Argentine naval officials said they had lost contact with the vessel off its southern coast - but insisted it was not yet considered lost.

Communication was last established with the German-built diesel-electric submarine on Wednesday and nothing has been heard from the crew since.

The Argentine Navy said ships and aircraft are searching near the last known location of the sub off the province of Chubut.

It also said officials are scanning all possible radio transmission frequencies for a sign of the San Juan.

Navy spokesman Enrique Balbi told the Todo Noticias channel there was no indication of problems from the submarine and said it could not yet be termed as lost.

"It's not that it's lost, because to be lost, you have to look for it and not find it," he said.

Admiral Gabriel Gonzalez, chief of the Mar del Plata base that was the submarine's destination, said the submarine had sufficient food and oxygen.

"We have a loss of communications, we are not talking of an emergency," he said.

Relatives of some of the crew members are at the base awaiting word of the search.
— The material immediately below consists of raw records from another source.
Compound  Theory  Remark  Young's modulus [GPa]
amorphous Sn44In31Zn18W7 oxide  ML-r2SCAN+rVV10  a learned potential made the glass  110
amorphous As21Ga7Se72  ML-r2SCAN+rVV10  a learned potential made the glass  16
glassy tantalum zirconium aluminum oxide (Zr/(Ta+Zr+Al) = 0.25, Al/(Ta+Zr+Al) = 0.08)  ML-r2SCAN+rVV10  a learned potential made the glass  102
glassy silicon titanium oxide (Si0.62Ti0.38O2)  ML-r2SCAN+rVV10  a learned potential made the glass  66
a-Fe–B–P (62 at.% Fe, 20 at.% B and 18 at.% P)  ML-r2SCAN  a learned potential made the glass; the modulus is about 15% above a fully relaxed glass's  174
glassy tin zirconium tungsten gallium oxide (Zr/(Sn+Zr+W+Ga) = 0.3, W/(Sn+Zr+W+Ga) = 0.18, Ga/(Sn+Zr+W+Ga) = 0.06)  ML-r2SCAN+rVV10  a learned potential made the glass  107
glassy indium silicon tin oxide (Si/(In+Si+Sn) = 0.3, Sn/(In+Si+Sn) = 0.26)  ML-r2SCAN+rVV10  a learned potential made the glass  97
amorphous La29S10Se61  ML-r2SCAN+rVV10  a learned potential made the glass  41
glassy Co–Si–B–P (57 at.% Co, 6 at.% Si, 14 at.% B and 23 at.% P)  ML-r2SCAN  a learned potential made the glass; the modulus is about 15% above a fully relaxed glass's  181
glassy SiYBON (25.2 at.% Si, 14.8 at.% Y, 3.5 at.% B, 13.6 at.% O and 42.9 at.% N)  ML-r2SCAN+rVV10  a learned potential made the glass  154
glassy Ga/Sn-doped In2O3 (11 cation % Ga and 8 cation % Sn)  ML-r2SCAN+rVV10  a learned potential made the glass  111
amorphous Sb60Zn24Ge16 oxide  ML-r2SCAN+rVV10  a learned potential made the glass  85
glassy hafnium lanthanum tantalum silicon oxide (La/(Hf+La+Ta+Si) = 0.33, Ta/(Hf+La+Ta+Si) = 0.25, Si/(Hf+La+Ta+Si) = 0.08)  ML-r2SCAN+rVV10  a learned potential made the glass  100
glassy silicon magnesium tantalum oxide (Mg/(Si+Mg+Ta) = 0.19, Ta/(Si+Mg+Ta) = 0.15)  ML-r2SCAN+rVV10  a learned potential made the glass  74
amorphous Hf65Sr31Ta4 oxynitride with 35% N  ML-r2SCAN+rVV10  a learned potential made the glass  107
amorphous In68Sn22Zn10 oxide  ML-r2SCAN+rVV10  a learned potential made the glass  111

"We are praying to God and asking that all Argentines help us to pray that they keep navigating and that they can be found," said Claudio Rodriguez, brother of one of the crew members.

"We have faith that it's only a loss of communications."

Mr Balbi said the sub was headed from the naval base at Ushuaia in the country's extreme south to Mar del Plata, about 250 miles south of Buenos Aires.

The UK has offered to assist with a military aircraft on standby.